On 9/16/13 6:20 AM, Albert Noll wrote:
> Hi,
>
> thanks again for the review. I addressed your comments.
> Here is the new webrev:
>
> http://cr.openjdk.java.net/~anoll/8020151/webrev.03/
> <http://cr.openjdk.java.net/%7Eanoll/8020151/webrev.03/>
>
> The version is currently in jprt. If you are fine with this version we
> can send the
> binaries to Scott so he can test it. Please let me know if you are fine
> with that.
>
> Best,
> Albert
>
>
>
> On 14.09.2013 00:00, Vladimir Kozlov wrote:
>> sweeper:
>>
>> Nice comment about nmethod removal!
>>
>> I thought you will remove next check in mark_active_nmethods(), we
>> talked about that:
>>
>> if (CompiledIC_lock->is_locked() || Patching_lock->is_locked()) return;
>>
>> Swap next lines:
>>
>>  223   // Only set hotness counter
>>  224   } else {
>>
>> Next comment does not match the check (flushed_memory > 0), also
>> rename it to 'freed_memory':
>>
>>  367   // Note that typically several kB are released per sweep cycle
>> (16MB).
>>
>> Next original comment was correct:
>>  397   // since the locks acquired below might safepoint.
>>
>> It means that safepoint may happen during lock, may be:
>>
>>  397   // since safepoint may happen during acquired below locks.
>>
>> Move next comment below if ((nm->hotness_counter() < threshold) check.
>>
>> I think you need to explain what threshold formula means:
>>
>> +        double threshold = -reset_val +
>> (CodeCache::reverse_free_ratio() * NmethodSweepActivity);
>>
>> The less space we have - the bigger reverse_free_ratio(), when it
>> reaches reset_val/NmethodSweepActivity threshold become > 0 and we
>> start mark nmethods.
>>
>> What happened to sort_nmethods_by_hotness()?
>>
>> arguments.cpp: add checks that specified NmethodSweepActivity and
>> NmethodSweepFraction has reasonable values.
>>
>> Additional comments:
>>
>> I talked with Igor and we think that instead of setting and checking
>> traversal_count we need to add several additional states to the
>> nmethod and have well defined state transition machine.
>>
>> Thanks,
>> Vladimir
>>
>> On 9/13/13 1:11 PM, Albert Noll wrote:
>>> Hi Valadimir,
>>>
>>> thanks for looking at this.

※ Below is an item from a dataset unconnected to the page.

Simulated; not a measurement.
{"material": "Re in Pt at 500 K", "family": "solutes at the grain boundaries of a chip's metals", "design": {"metal": "Pt", "solute": "Re", "kelvin": 500}, "subject": "A solute's segregation to high-angle grain boundaries of a metal", "method": "The DFT code: r²SCAN with PAW at 420 eV and Gaussian smearing of 0.2 eV, extrapolated to none, with spin where the host is Ni, and a starting spin on solutes that may keep one. One solute lies in a cube of 108 atoms, or at one of three high-angle boundaries in a periodic bicrystal of 88 to 100. The learned potential PET-OMat (or PET-MAD, for O and F in Ni) picks up to four sites at each, and DFT relaxes them. The boundaries' widths, the harmonic vibrations and the thermal expansion come from such a potential. White and Coghlan's isotherm combines the sites. Each energy is corrected, from DFT's stress, for the strain that the cell would release if the grain could swell or the boundary widen. The boundary's stiffness is the potential's.", "check_against_measurements": {"summary": "Fourteen pairs, eleven in Cu or Ni and one each in Al, Pt and Nb, were compared with tracer diffusion, Auger spectra, microanalysis and boundary energies (among them Divinski and co-workers' on Ag, Bi, Ge and Ni in Cu), whose methods can differ by 0.3 eV, and by 0.9 for Fe in Cu. The change between two solutes, which was tested only in Cu and Ni, was 0.28 eV off, against 0.46 for predicting no change (in Cu alone, 0.27 against 0.34), with 17 of 18 large changes in the right direction, and our values were on average 0.2 eV too strong, and up to 0.5, or 0.7 for Co in Nb, a metal that isn't offered because one of our boundaries in it is unsound. The measured values were about 0.6 of ours, so the error grows with the strength, and none stronger than −1.1 eV was checked outside Fe. In Fe, which isn't offered, ten pairs did worse than predicting no change (0.55 against 0.35). Six more pairs, whose measurements are probably only bounds, came out 0.2 to 0.7 eV stronger than those, and nothing checks a solute in Ag, the deepest site or the added volume. The clean boundaries' energies, which the reports print, failed a check against hot metals (0.92 J/m² in Cu, against 0.63).", "properties": {"free energy of segregation to the boundaries": {"bar": "missed, with an error in a change of 0.28 eV on the fourteen pairs that we picked after seeing the measurements and before calculating, which is just at the bar and beats the 0.46 of predicting no change, and of 0.47 eV, with 12 of 18 large changes in the right direction, under the rules as first written, where predicting no change gives 0.39", "least_change_taken_as_resolved": "0.55 eV"}}, "failed": {"a clean boundary's energy": "an error in a change of 0.60 in the logarithm, against a bar of 0.30 and 0.50 for predicting no change"}}, "limits": "Three ordered boundaries stand for a polycrystal's. The sites fill independently, so solutes neither attract nor repel one another, beyond their own images 7 to 10 Å away. Whether the solute would dissolve or precipitate isn't tested. A site is set aside if the boundary rebuilds around it and stays so without the solute. In the small cell one grain can slide about 1 Å towards a solute. Such sites are kept, and their number is rough. A solute with no preference comes out near −0.05 eV, since the sites that are counted can make several monolayers. A solute with spin starts from one state in each cell, and no lower one is sought. In test cells of non-magnetic metals, of which only Cu's had a grain boundary, other starts lowered none by more than 0.13 eV, except Co in Au (0.7 eV).", "values": [{"property": "volume that one dissolved atom adds", "value": -1.159, "unit": "Å³"}, {"property": "free energy of segregation to the boundaries", "value": -0.096, "unit": "eV"}, {"property": "segregation energy at the deepest site that was calculated", "value": -0.36, "unit": "eV"}], "free_energy_of_segregation_eV_by_kelvin": {"400": -0.131, "500": -0.096, "600": -0.065, "700": -0.038, "800": -0.014, "900": 0.007}, "report": "Pt is fcc here, with a = 3.940 Å and a bulk modulus of 272 GPa.\nIn the grain, Re (in place of one Pt, 12 neighbours at 2.74 Å and the next at 3.97) changes the volume by -1.16 Å³, or -8% of one Pt atom's. The learned potential PET-OMat relaxed that cell, and r²SCAN relaxed it further.\nThe energy to move one Re from the grain to each site, without vibrations, so that a negative one attracts it. The learned potential PET-OMat picked and first relaxed these sites, and r²SCAN in the DFT code relaxed them further wherever its forces asked for that. A site's number names a place in that clean boundary, and is the same for every solute in this metal. Its count can take in other sites that are nearly alike.\n  Σ5(210) tilt, clean 0.95 J/m² at 0 K:\n    -0.36 eV, counted as 5.8 sites/nm² (in place of one Pt, 0.1 Å from site 1, 9 neighbours at 2.40–2.71 Å and the next at 3.32)\n    -0.26 eV, counted as 5.8 sites/nm² (in place of one Pt, 0.2 Å from site 2, 10 neighbours at 2.40–3.10 Å and the next at 3.73)\n    +0.02 eV, counted as 5.8 sites/nm² (in place of one Pt, 0.1 Å from site 6, 12 neighbours at 2.64–2.80 Å and the next at 3.91)\n  Σ9(221) tilt, clean 0.64 J/m² at 0 K:\n    -0.08 eV, counted as 4.3 sites/nm² (in place of one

See comments inline:
>>>
>>> On 13.09.2013 21:16, Vladimir Kozlov wrote:
>>>> We need to ask PSR (Scott Oaks) to test these changes before we push
>>>> them. Prepare JPRT build bundles for them.
>>>>
>>> Started jprt (Stockholm) more than 5 hours ago - still in the queue.
>>>> I am glad that we can remove speculatively_disconnect without any
>>>> performance issues. But we need to ask Scott to test it.

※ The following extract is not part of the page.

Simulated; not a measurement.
{"material": "P-6m2 WC(11-20) on P6₃/mmc Hf₃Al₃C₅(0001)", "family": "joints between two conductors", "design": {"substrate": "Hf3Al3C5", "film": "WC", "fit": 1}, "method": "One abrupt interface between two stoichiometric slabs in vacuum, at 0 K, with the film strained to the substrate. Indices are on the axes of each space group's standard setting. Each crystal was relaxed beforehand in r²SCAN+rVV10 in VASP. The learned potential PET-MAD ranked its faces and endings, and with D3 chose the arrangement, and but for magnetic metals and some other magnets set the film's thinning and inner displacements and each slab's far face, which DFT holds as they are. r²SCAN+rVV10 in our DFT code (PAW, 480 eV, dipole correction) relaxed up to 6 Å on each side of the interface, and the same atoms of each slab alone, for up to three pairs of endings. The values are those of the pair with the highest work of separation less the cost of its two cuts, which is the potential's less what the bare slabs gain in DFT.", "check_against_measurements": {"summary": "The works were compared with published values for 30 pairs. The 6 pairs of solid elements, whose values rest on estimated surface energies, were 0.27 J/m² off (root mean square), but the 24 of a metal on a carbide, nitride or boride, mostly measured as liquid drops and then raised by 28% (the median by which the solid metals' calculated surface energies exceed their liquids' measured surface tensions), were 1.3 J/m² too high on average, and their differences hardly beat predicting none (1.15 against 1.26 J/m²). The work functions of 41 faces, nearly all of elements, were 0.31 eV off, and 0.11 eV too low on average. Works between other compounds, and the distance, are unchecked. About a fifth of the library was added after this comparison: most of its magnets, ordered alloys and semimetals, every crystal of over 24 atoms, and those with Pr, Nd or a noble gas.", "properties": {"work of separation": {"bar": "missed, with an error in a change of 1.18 J/m², against a bar of 0.45 and 1.44 for predicting no change", "least_change_taken_as_resolved": "1.45 J/m²"}, "contact potential": {"bar": "missed, with an error in a change of 0.41 eV, against a bar of 0.30 and 0.82 for predicting no change", "least_change_taken_as_resolved": "0.45 eV"}}}, "warnings": ["Nothing tests how far the two crystals would react in time, or whether this interface could be grown. Other faces, endings or oxygen contents can give very different values."], "caution": "Some of these results are doubtful; see the notes after them.", "substrate": {"formula": "Hf3Al3C5", "space_group": "P6_3/mmc", "lattice_lengths_A": [3.312, 3.312, 27.327], "face": "(0001)", "cells_in_the_ending": 1, "outer_planes_before_relaxing": "Al, C at 0.7 Å, Hf at 2.2 Å", "on_the_relaxed_bare_face": "each element's outermost atom lies at a depth of 0.0 Å for Al, 0.6 Å for C and 2.2 Å for Hf", "bare_work_function_eV": 3.27}, "film": {"formula": "WC", "space_group": "P-6m2", "lattice_lengths_A": [2.905, 2.905, 2.833], "face": "(11-20)", "cells_in_the_ending": 1, "outer_planes_before_relaxing": "WC, WC at 1.5 Å, WC at 2.9 Å", "on_the_relaxed_bare_face": "each element's outermost atom lies at a depth of 0.0 Å for W and 0.1 Å for C", "note": "The lattice lengths are the unstrained crystal's, and the bare levels the strained film's.", "bare_work_function_eV": 4.74}, "fit": "2 cells of WC(11-20) on 3 of Hf₃Al₃C₅(0001), with [1-101] along [1-100], in 28.5 Å² and 65 atoms; the film is strained by +1.3% and −1.2% in the plane and +0.1% along its normal", "values": {"work_of_separation_J_per_m2": 3.77, "shortest_distance_across_A": 2.06, "contact_potential_eV": 1.47}, "standard_errors": {}, "definitions": {"work_of_separation_J_per_m2": "The energy to part the interface into two relaxed slabs, with the film still strained.", "shortest_distance_across_A": "The shortest distance between an atom of the substrate and one of the film.", "contact_potential_eV": "The film's work function less the substrate's, on the bare faces that join."}, "search": ["the learned potential PET-MAD, with D3's dispersion, relaxed 32 placings of 2 pairs of endings, and has a work of separation of 3.79 J/m² for this one", "Hf₃Al₃C₅ ends, before relaxing and in one cell of its face, in Al, C at 0.7 Å, Hf at 2.2 Å", "WC ends, before relaxing and in one cell of its face, in WC, WC at 1.5 Å, WC at 2.9 Å"], "other_endings": ["in the same DFT with Hf₃Al₃C₅ ending in AlC, Al at 2.0 Å, C at 2.7 Å, which ranks 1.09 J/m² behind: contact potential +0.44 eV and work of separation 2.72 J/m², with a bare work function of 4.30 eV for Hf₃Al₃C₅ and C–Al nearest across (its joined cell's furthest atom, of Al, moved 0.65 Å)"], "bonding": "shortest distance across 2.06 Å (C–Al, the film's atom first); contacts within 1.17 times their covalent radii and 0.7 Å of both atoms' shortest: C–Al 7.0 per nm² at 2.06–2.10 Å, W–Al 10.5 per nm² at 2.58–2.71 Å, W–C 3.5 per nm² at 2.61 Å", "structure": {"cell_A": [[0.0, 5.737, 0.0], [-4.968, -2.868, 0.0], [0.0, 0.0, 38.4]], "symbols": "Al C Al C Hf C Hf C Hf C Al Al C Al C Hf C Hf C Hf C Al Al C Al C Hf C Hf C Hf C Al W C W C W C W C W C W C W C W C W C W C W C W C W C W C W C W C", "substrate_atoms": 33, "positions_from_the_learned_potential_A": [[-3.32, -0.0, 7.22], [-1.66, 0.95, 7.44], [-1.65, 0.96, 9.4], [-3.31, 0.0, 10.31], [-3.31, 1.91, 11.69], [-1.66, 0.96, 12.99], [-3.31, 0.0, 14.33], [-3.31, 1.92, 15.69], [-1.64, 0.95, 16.94], [-3.29, 0.01, 18.58], [-3.35, 2.05, 19.11], [-0.0, 5.73, 7.22], [-3.31, 3.82, 7.44], [-3.31, -1.91, 9.4], [-4.97, -2.87, 10.31], [-0.0, 1.91, 11.69], [-3.31, -1.91, 12.99], [-4.97, 2.87, 14.32], [-4.97, -0.96, 15.69], [-3.31, 3.82, 16.92], [-0.02, -0.01, 18.3], [-4.92, -1.06, 19.15], [-1.66, 2.87, 7.22], [-0.0, 3.82, 7.44], [-4.97, 0.96, 9.4], [-1.66, 2.87, 10.31], [-1.66, 4.78, 11.69], [0.0, 3.82, 12.99], [-1.65, 2.87, 14.32], [-1.66, 4.78, 15.69], [-0.02, 3.83, 16.95], [-1.64, 2.87, 18.43], [-1.58, 4.79, 19.31], [-2.75, -1.44, 31.18], [-4.71, -0.9, 31.15], [-3.94, 0.63, 29.88], [-3.52, 2.77, 29.85], [-2.69, -1.53, 28.38], [-4.77, -0.8, 28.38], [-3.94, 0.63, 26.93], [-3.53, 2.79, 26.93], [-2.7, -1.52, 25.46], [-4.78, -0.79, 25.48], [-3.94, 0.63, 24.02], [-3.53, 2.79, 24.02], [-2.71, -1.51, 22.54], [-4.79, -0.8, 22.57], [-3.96, 0.63, 21.19], [-3.52, 2.7, 21.21], [-0.26, -0.01, 31.18], [-2.23, 0.53, 31.15], [-1.45, 2.06, 29.88], [-1.04, 4.21, 29.85], [-0.21, -0.09, 28.38], [-2.29, 0.64, 28.38], [-1.46, 2.07, 26.93], [-1.05, 4.22, 26.93], [-0.21, -0.08, 25.46], [-2.29, 0.64, 25.47], [-1.46, 2.07, 24.03], [-1.05, 4.23, 24.02], [-0.21, -0.08, 22.53], [-2.28, 0.64, 22.55], [-1.49, 2.16, 21.2], [-1.03, 4.22, 21.18]], "relaxed_positions_A": [[-3.32, -0.0, 7.22], [-1.66, 0.95, 7.44], [-1.65, 0.96, 9.4], [-3.31, 0.0, 10.31], [-3.31, 1.91, 11.69], [-1.66, 0.96, 12.99], [-3.32, 0.01, 14.33], [-3.32, 1.93, 15.69], [-1.66, 0.97, 16.94], [-3.29, 0.06, 18.63], [-3.34, 2.09, 19.19], [-0.0, 5.73, 7.22], [-3.31, 3.82, 7.44], [-3.31, -1.91, 9.4], [-4.97, -2.87, 10.31], [-0.0, 1.91, 11.69], [-3.31, -1.91, 12.99], [-4.97, 2.87, 14.31], [-4.97, -0.95, 15.69], [-3.31, 3.82, 16.93], [-0.02, 0.01, 18.33], [-4.94, -1.0, 19.1], [-1.66, 2.87, 7.22], [-0.0, 3.82, 7.44], [-4.97, 0.96, 9.4], [-1.66, 2.87, 10.31], [-1.66, 4.78, 11.69], [0.0, 3.82, 12.99], [-1.66, 2.87, 14.31], [-1.66, 4.79, 15.69], [-0.04, 3.86, 16.95], [-1.65, 2.9, 18.38], [-1.53, 4.79, 19.41], [-2.63, -1.72, 31.23], [-4.59, -1.18, 31.19], [-3.82, 0.35, 29.93], [-3.41, 2.49, 29.9], [-2.58, -1.81, 28.43], [-4.66, -1.08, 28.42], [-3.82, 0.35, 26.98], [-3.42, 2.51, 26.98], [-2.58, -1.8, 25.52], [-4.65, -1.08, 25.53], [-3.82, 0.35, 24.08], [-3.41, 2.51, 24.07], [-2.58, -1.81, 22.58], [-4.64, -1.08, 22.62], [-3.81, 0.31, 21.18], [-3.37, 2.39, 21.23], [-0.14, -0.28, 31.23], [-2.11, 0.25, 31.19], [-1.34, 1.78, 29.93], [-0.92, 3.93, 29.9], [-0.09, -0.37, 28.43], [-2.17, 0.36, 28.42], [-1.34, 1.79, 26.98], [-0.93, 3.94, 26.98], [-0.1, -0.37, 25.52], [-2.17, 0.36, 25.53], [-1.34, 1.78, 24.09], [-0.93, 3.94, 24.06], [-0.08, -0.38, 22.58], [-2.16, 0.33, 22.62], [-1.36, 1.83, 21.28], [-0.86, 3.93, 21.2]], "largest_force_eV_per_A": 0.078}, "notes_on_the_results": {"warnings": ["Hf₃Al₃C₅ has few states at its Fermi level, which its faces, strain or doping can therefore move, and it's calculated without spin–orbit coupling."]}, "run_times": ["structure search with the learned potential PET-MAD and D3 (65 atoms): 105 s on 16 vCPUs (AMD EPYC).", "r²SCAN+rVV10 relaxation of a slab in our DFT code, 5 runs (32 to 65 atoms): 37 to 580 s each on 16 vCPUs (AMD EPYC).", "r²SCAN+rVV10 single point of a slab in our DFT code, 5 runs (32 to 65 atoms): 45 to 392 s each on 16 vCPUs (AMD EPYC)."]}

>>> Yes, we have to have test the patch on the original program which
>>> exposed the bug.
>>>>
>>>> You need to fix an other bug (8022968) filed by Chris Pl. when C2
>>>> failed to allocate scratch buffer we do not report full codecache.
>>>> Otherwise we continue to compile and fail without sweeping. Currently
>>>> handle_full_code_cache() is called only from ciEnv::register_method().

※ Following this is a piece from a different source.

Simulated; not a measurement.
{"property": "formation energy and charge levels of a defect in a 2D semiconductor or insulator", "host": "monolayer MoS₂ (2H)", "formula": "MoS2", "defect": "the atoms of CO on a site of S", "symbol": "CO_S", "series": ["Groups on a site of S, in monolayer MoS₂, with what is put in changing", "Monolayers with CO on the site of an anion, with the host changing"], "method": "Plane-wave PAW DFT in our DFT code, on a free-standing monolayer that repeats only in its plane, with no symmetry and no vibrations. r²SCAN+rVV10 made 101 rough relaxations in a cell of 48 sites at one k-point, from different sites, remade bonds, random moves and net spins, and from the lowest neutral shapes among 120 relaxations in the learned potential PET-MAD and in another. r²SCAN+rVV10 relaxed the lowest few at each charge in the main cell of 108 sites at Γ, and HSE06, which has no dispersion here, relaxed the lowest few of those, and each charge's shape at the next. r²SCAN+rVV10 also tried HSE06's lowest. rev-vdW-DF2 relaxed only r²SCAN+rVV10's lowest, or failing that HSE06's. Each of these three functionals has its own lattice, which is held. Forces were brought under 0.025 eV/Å. The charges from −2 to +2 were tried. The screened hybrid is a single point on HSE06's structure. It is r²SCAN with a share of exact exchange that follows the sheet's calculated screening, from 6% at short range to 100% at long range. Spin–orbit coupling is only in the values that name it, which are single points with any moment along the normal. Each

>>>> See calls init_scratch_buffer_blob() and cb->initialize() in
>>>> Compile::init_buffer().
>>>>
>>> Yes, I'll look at this on Monday. I think it should be fairly
>>> independent of this change.
>>>> Also you need to coordinate your changes with Chris's changes for:
>>>>
>>>> 8016270: "CodeCache is full" message and compilation disabled, but
>>>> codecache is not actually full
>>>>
>>>> it switch off compilation gradually based on failed compilation method
>>>> size.
>>>>
>>> I have to look this bug in more detail.
>>>> About changes:
>>>>
>>>> nmethod.cpp:
>>>>
>>>> Adjust comment that race is during sweeping:
>>>>
>>>>     // transition its state from 'not_entrant' to 'zombie'
>>>>     // during CodeCache sweeping without having to wait
>>>>     // for stack scanning.
>>>>
>>>> mark_as_seen_on_stack() has assert which you will hit. I surprise that
>>>> you don't not. You can relax the assert to check is_alive() instead.
>>>>
>>> Thanks for catching this. That was a last second change.
>>>> compileBroker.cpp:
>>>>
>>>> Why you need this? And why scaling?:
>>>>
>>>> +        // Only one thread at a time can do sweeping. Scale the
>>>> +        // wait time according to the number of compiler threads.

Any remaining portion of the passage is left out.